NO: This question confuses me. It seems to presuppose that one may not be passionate about one’s hobby. To my way of thinking, a hobby can be precisely described as a productive diversion in one’s life about which said person is passionate. As in, “Fred’s probably out in the garage building one of his popsicle-stick ‘Star Wars’ vehicles. It’s his passion.” If you mean to ask if woodworking is a hobby as opposed to something more, say a vocation, then I would have to say it is a vocation. It is a discipline. A true woodworker is more than a hobbyist, if one considers “hobby” to represent a diversionary activity like repairing antique pocket-watches, or photographing and cataloging local bird species. Woodworking, I think it’s safe to say, requires a greater commitment than any mere hobby. What I mean is that woodworking is a craft that, once begun, continues to hold the woodworker in its grip, rewarding her or him with a progressive accumulation of knowledge throughout a lifetime of craft. If I were to simply enjoy building birdhouses in my spare time, with no interest in heightening my skills or tool knowledge, then I would consider myself a hobbyist who uses woodworking to make my charming product, but I would demur at being referred to as a “woodworker.”
On the other hand, if one is besotted with the tutelage of all the great woodworkers who have come before and left for us their instruction in books and periodicals, or simply in their works in homes and museums, then I would consider woodworking an obsession and a vocation. This is the case with me. I began, as many do, by building a box. Then I built a box with a lid. I chose each new project based upon some new joinery technique so that my knowledge and skills would progress equally apace. Then I built a table, then more tables. I built a small four-foot lapstrake rowboat as a cradle. I built a canoe. I built another canoe. Then I built a ukulele. I am itching to get back to my shop to build several more ukuleles so I may then graduate to acoustic guitars. Beyond that, I may build more boats or instruments—the mandolin and the violin are both calling my name from afar. In a few months it looks like I will get to take a Boston workshop in building a traditional Windsor chair, and that has me bristling with excitement, as the techniques involved are not yet ones that I wield in my personal bag of tricks, and in woodworking, every new technique becomes part of the invaluable body of knowledge that allows the woodworker to solve each unique problem as it arises.
ST: What was the first item you made out of wood?

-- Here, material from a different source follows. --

positive if bound": {"r²SCAN": 0.87, "PBEsol": 0.86, "RPBE": 0.81}, "supercell": [[0.0, 10.6311, 0.0], [0.0, 0.0, 10.6311], [10.6311, 0.0, 0.0]], "perfect crystal, in r²SCAN": {"Si": {"mean Bader charge": 0.58, "mean Bader volume": 12.1}, "Co": {"mean Bader charge": -1.16, "mean Bader volume": 13.4}}, "forms, with energies over each method's lowest": [{"form": 1, "energy, eV": {"r²SCAN": 0.0, "PBEsol": 0.0, "RPBE": 0.0}, "in r²SCAN": {"parts": [{"part": "Si vacancy", "neighbours": {"Co": "1 at 2.12, 2 at 2.17, 1 at 2.25", "Si": "1 at 2.65, 3 at 2.69, 2 at 2.71"}, "neighbours in the perfect cell": {"Co": "4 at 2.30", "Si": "6 at 2.66"}, "neighbours' mean Bader charges": {"Co": -0.81, "Si": 0.53}}, {"part": "Si vacancy", "neighbours": {"Co": "1 at 2.12, 2 at 2.17, 1 at 2.25", "Si": "1 at 2.65, 3 at 2.69, 2 at 2.71"}, "neighbours in the perfect cell": {"Co": "4 at 2.30", "Si": "6 at 2.66"}, "neighbours' mean Bader charges": {"Co": -0.81, "Si": 0.53}}, {"part": "Co interstitial", "neighbours": {"Si": "2 at 2.33, 2 at 2.36, 2 at 2.40", "Co": "1 at 2.56, 4 at 2.58, 1 at 2.61"}, "Bader charge": -0.19, "Bader volume": 11.1}], "the parts' distances from each other": [3.76, 2.33, 2.33], "structure": {"elements, in order": "Si62Co33", "positions": [[9.3585, 4.0427, 4.0147], [1.3399, 6.6554, 3.9814], [9.3396, 1.2915, 4.0043], [1.3345, 3.9751, 6.6451], [1.3116, 1.3412, 1.3202], [4.025, 3.9366, 3.9398], [4.0039, 3.974, 1.3203], [6.6941, 6.6061, 3.9399], [6.6569, 6.6272, 1.3202], [9.2522, 9.3407, 3.94], [9.2893, 9.3195, 1.3203], [1.2903, 1.3785, 3.94], [3.9881, 1.3254, 3.9716], [6.6512, 3.9797, 6.6325], [6.607, 4.0239, 4.0048], [9.2908, 6.65, 6.6452], [9.3054, 6.6427, 3.9714], [1.3211, 9.31, 6.6639], [6.6484, 1.3328, 6.6384], [9.2621, 3.9466, 9.314], [9.2982, 3.9825, 6.6384], [1.276, 6.5915, 9.3805], [9.296, 1.335, 9.3071], [1.3818, 3.9817, 1.3402], [1.3201, 6.6358, 1.3556], [3.9755, 9.2909, 3.9816], [3.9953, 9.3109, 1.3557], [6.5882, 1.2724, 4.0152], [1.3272, 3.9899, 3.9715], [3.9946, 6.6365, 6.6638], [3.9787, 6.6522, 4.0009], [6.6559, 9.2964, 6.6453], [6.641, 9.3035, 3.9716], [9.2954, 1.3356, 6.6326], [1.3426, 1.3206, 6.6451], [3.9807, 3.9809, 9.2901], [3.9729, 3.9946, 6.6449], [6.6502, 6.6502, 9.2901], [6.6363, 6.658, 6.645], [9.2962, 9.2964, 9.2901], [9.3102, 9.2884, 6.645], [1.3346, 1.3346, 9.2902], [4.025, 1.3359, 9.3243], [6.6151, 4.0153, 1.2619], [6.6507, 3.9803, 9.307], [9.2971, 6.6971, 1.3401], [9.2953, 6.606, 9.324], [1.3267, 9.3042, 1.3366], [1.3365, 9.2942, 4.0009], [3.981, 1.3402, 6.6452], [1.3349, 6.6504, 6.6609], [4.0397, 9.3551, 9.3807], [3.9805, 9.2959, 6.6612], [6.6847, 1.3691, 9.3144], [1.2907, 3.9797, 9.3239], [3.9887, 6.6423, 1.3365], [3.9665, 6.6646, 9.2953], [6.6494, 9.2491, 1.3398], [6.6513, 9.3407, 9.3244], [9.3311, 1.2995, 1.262], [1.3491, 9.282, 9.2955], [3.9333, 1.3337, 1.3401], [5.4114, 0.0961, 0.1217], [7.9738, 2.658, 0.0863], [7.9036, 0.0827, 2.5824], [0.0213, -0.0214, -0.0283], [2.6576, 2.6579, -0.0095], [5.2942, 5.3368, -0.0284], [7.9733, 7.9732, -0.0095], [2.625, 0.0143, 2.6669], [5.398, 2.588, 2.5825], [8.0424, 5.2328, 2.5825], [5.2979, -0.0178, 5.3292], [7.9735, 2.6576, 5.2594], [7.9798, 0.0149, 7.9654], [-0.0958, 5.2196, 0.1211], [2.6578, 7.9734, 0.0197], [-0.0825, 2.7268, 2.5824], [2.6904, 5.301, 2.6667], [5.3299, 7.9406, 2.6667], [-0.0031, 0.0029, 5.2938], [2.6577, 2.6576, 5.2797], [5.3185, 5.3124, 5.2936], [7.9733, 7.9732, 5.2797], [2.6891, 0.0011, 8.0041], [5.3305, 2.6642, 7.9653], [7.9668, 5.3004, 7.9652], [-0.0147, 8.006, 2.6667], [0.0175, 5.3331, 5.329], [2.6577, 7.9732, 5.3356], [-0.015, 2.6511, 7.9653], [2.6267, 5.3144, 8.0036], [5.3168, 8.0045, 8.0039], [-0.0011, 7.9422, 8.0038], [7.9728, 2.6579, 2.7005]]}}}, {"form": 2, "energy, eV": {"r²SCAN": 0.04, "PBEsol": 0.01, "RPBE": 0.04}, "in r²SCAN": {"parts": ["Si vacancy", "Si vacancy", {"part": "Co interstitial", "neighbours": {"Si": "2 at 2.31, 4 at 2.36", "Co": "2 at 2.53, 4 at 2.57"}}], "the parts' distances from each other": [2.66, 2.39, 2.39]}}, {"form": 3, "energy, eV": {"r²SCAN": 0.05, "PBEsol": 0.39, "RPBE": 0.33}, "in r²SCAN": {"parts": ["Si vacancy", {"part": "Co on Si's site", "moment": 1.7}], "the parts' distances from each other, from an antisite's lattice site": [3.76]}}, {"form": 4, "energy, eV": {"r²SCAN": 0.1, "PBEsol": 0.1, "RPBE": 0.08}, "in r²SCAN": {"parts": ["Si vacancy", "Si vacancy", {"part": "Co interstitial", "neighbours": {"Si": "6 at 2.37", "Co": "6 at 2.58"}}], "the parts' distances from each other": [4.6, 2.3, 2.3]}}, {"form": 5, "energy, eV": {"r²SCAN": 0.13, "PBEsol": 0.43, "RPBE": 0.37}, "in r²SCAN": {"parts": ["Si vacancy", {"part": "Co on Si's site", "moment": 1.73}], "the parts' distances from each other, from an antisite's lattice site": [4.6]}}, {"form": 6, "energy, eV": {"r²SCAN": 0.18, "PBEsol": 0.56, "RPBE": 0.48}, "in r²SCAN": {"parts": ["Si vacancy", {"part": "Co on Si's site", "moment": 1.74}], "the parts' distances from each other, from an antisite's lattice site": [2.66]}}], "hops, with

NO: In truth, a crappy tree house down by the creek with my pal Steve Rapcan. My father and I also built a small barn at our house before I began framing houses. The first item I made once I got turned on to woodworking was a jewelry box for my wife, who was my girlfriend at the time.
ST: Do you have any pre-woodworking rituals?
NO: No specific rituals per se, although consuming a bounty of bacon and eggs doesn’t hurt. Woodworking requires a clear head and perspicacity when it comes to safety around the tools and materials.
ST: What advice would you give to a first-time woodworker?
NO: Plan to make mistakes. Practice joinery and get to be comfortable with your tools on scrap wood before you ruin some expensive walnut.
ST: Is there a piece you have made that you are most proud of?
NO: To date, I am most proud of my first canoe, Huckleberry, built with the techniques I learned from Ted Moores in his book CanoeCraft, and his plans from Bear Mountain Boats. That noble vessel, my main ride, also served as the canoe of Ron Swanson on my television show “Parks and Recreation” until the series finale in which he paddled into the sunset in my second canoe, Lucky Boy.